Author: 
Eliza
ID: 
013d
Type of Post: 
comment
Keywords: 
God, HIgher Power, HIgher Being
Codes (Bakker): 
Date of Post: 
11/9/2009
Date of Access: 
6/27/2012
URL of post: 
http://www.glowinthewoods.com/home/2009/11/9/random-walk.html#comments

The things that tend to get me hot under the collar are the demands made on grieving parents - to grieve in a certain way, to behave in a certain way (whether that is more or less sad), to make it easier for others.

Why me? doesn't bother me, because I've asked that question. I have long believed in a Higher Power or Higher Being, with variance as to just how involved God (whatever God is) is in our daily lives, so accepting randomness is difficult for me at best. I understand the other side, the 'why not me' and why me often ends with feelings of guilt or deserving for some perceived offense or indiscretion of my past. I realized it is fruitless, so I don't dwell much on it anymore. Sometimes I still wonder, but it's not a chest-beating plea to the universe, and it doesn't rattle around in my head nearly as often as it did in the first days when I had not yet really accepted that it had happened.

Now that I have accepted it and have adapted to it, the why of it seems irrelevant. It won't change the outcome. If it were not for the necessity of knowing for future pregnancies, I would gladly forgo the testing I'm going in for tomorrow and live in ignorance, because neither my husband nor I can find an answer to the questions these lab tests are asking that we are wholly comfortable with. It's lose/lose either way when it comes to Gabriel, and win/win for any future pregnancy - the reality is unchanged by the answers, Gabriel is still dead. But we need to know and so I go.

As for religious philosophies. . . well. They are not influenced by my profession, but life experiences. . . I had an experience which led me to believe in God. For a long time I was angry with God, and I probably still am. Immediately after losing Gabriel, I was furious and raging at what felt like a betrayal - I had *prayed* for this child and I had *begged* for God to save him as I'd never asked for anything in my life, except perhaps the lives of my mother and husband when they were in danger because of suicide attempts. I had put my tenuous faith on the line and despite my misgivings, I had tried hard to believe and pray and the result was losing my son. Furious.
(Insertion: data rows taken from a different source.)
CuZnV2O7 (C2)

The starting structure is Materials Project mp-1216520.

VASP relaxed the atoms and the lattice in PBE+U, with PBE PAW potentials (O, V_pv, Cu, Zn), a 520 eV cutoff, Gaussian smearing of 0.05 eV, U = 3.25 eV on V d and 4×4×3 k-points along the computed cell's own vectors. r2SCAN was run once at that geometry, with no U, from the same starting spins. The spins are collinear and spin–orbit coupling is left out, so no moment has an orbital part. An atom's moment is the part within a sphere round it, so the atoms' moments needn't add up to the cell's. In a test, a search of spin orders like the one below ended with antiparallel spins for three in four known antiferromagnets, and with parallel ones for seven in eight ferromagnets.

Computing times, on virtual CPUs of a shared Intel Xeon server
Method | k-points | Work | Runs | Total CPU time
PBE+U (VASP) | 4×4×3 | 1 cell of 22 atoms, relaxed | 4 | 2.6 h
r2SCAN (VASP) | 4×4×3 | 1 cell of 22 atoms, fixed geometry | 1 | 86 min
A total includes any relaxation, mostly from another method's geometry, and further runs for band edges, spin states, other properties or references, whose cells and meshes can differ.

The PBE+U formation energy is against the pure elements, each relaxed by the same method but with no U on V. It includes the fitted corrections of Wang et al. (2021) that the Materials Project uses: −0.687 eV for each O and −1.700 eV for each V. In a test on known compounds, such values lay typically 0.05 eV per atom from measured enthalpies, and over 0.18 in one case of ten. It doesn't show whether the crystal is stable against other compounds.

The crystal is monoclinic (C2). Its 22-atom cell in fractional coordinates:
a, b, c = 5.673, 5.673, 10.267 Å; α, β, γ = 103.77°, 103.77°, 92.85°
O 0.7775 0.9879 0.6483
O 0.0121 0.2225 0.3517
O 0.2074 0.0354 0.851
O 0.9646 0.7926 0.149
O 0.5051 0.0164 0.3741
O 0.9836 0.4949 0.6259
O 0.4826 0.9576 0.1122
O 0.0424 0.5174 0.8878
O 0.3559 0.6441 0.5
O 0.6713 0.3287 0
O 0.3151 0.1442 0.6114
O 0.8558 0.6849 0.3886
O 0.6512 0.8256 0.8728
O 0.1744 0.3488 0.1272
V 0.4939 0.9549 0.5359
V 0.0451 0.5061 0.4641
V 0.5006 0.0322 0.9582
V 0.9678 0.4994 0.0418
Cu 0.1218 0.272 0.7367
Cu 0.728 0.8782 0.2633
Zn 0.9129 0.7691 0.7718
Zn 0.2309 0.0871 0.2282

Spin moments in μB, in the same order of atoms:
PBE+U: 0.01 0.01 0.06 0.06 0.08 0.08 0.06 0.06 0.00 0.01 0.06 0.06 0.00 0.00 0.04 0.04 0.05 0.05 0.59 0.59 0.00 0.00
r2SCAN: 0.01 0.01 0.05 0.05 0.08 0.08 0.05 0.05 0.00 0.01 0.05 0.05 0.00 0.00 0.03 0.03 0.03 0.03 0.66 0.66 0.00 0.00

Net spin moment of the 22-atom cell: PBE+U gives 2.00 μB, r2SCAN gives 2.00 μB
Formation energy: PBE+U gives −1.986 eV/atom
Volume: PBE+U gives 14.08 Å³ per atom

In PBE+U the state given has parallel spins, and a gap at the computed k-points. Its spins started with sizes of 3 μB on V and 1 μB on Cu. The crystal was first relaxed from a start with parallel spins, and one other pattern of signs was then tried at that geometry. The first state is the one given. The other had antiparallel spins that cancel, and lay 2 meV per atom of Cu above it. So small a difference leaves the true order open. The relaxation kept the symmetry of the atoms and their starting spins. Any distortions of under 0.02 Å were then averaged out.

I wanted to stop believing in God, and the big thing that stopped me was wanting desperately to believe that some part of Gabriel or some essence of Gabriel was still out there somewhere and that I might be allowed near him again someday.

Some friends sent me a necklace with a disk that was stamped with a bible verse. I'm not a huge believer in the bible as the Final, Complete, Utter and Only Word of God, but I think it's beautiful work. When I read what it said though, a jolt shot through and something in me clicked. The anger was pretty gone and there was something there. The verse said "The angel said, I am Gabriel. I stand in the presence of God." I don't subscribe to 'angel babies' but there was something in this that resonated in the core of my being, that spoke to me with the authority of truth. And I believe it. My son is Gabriel and he stands in the presence of God. I don't know why or how I know that, but I do, and since then, I have been comforted and I have felt him near me almost everyday. Often fleeting, but there, real.

The best I can explain it, and I feel it's long and stumbling and rambly. Sorry.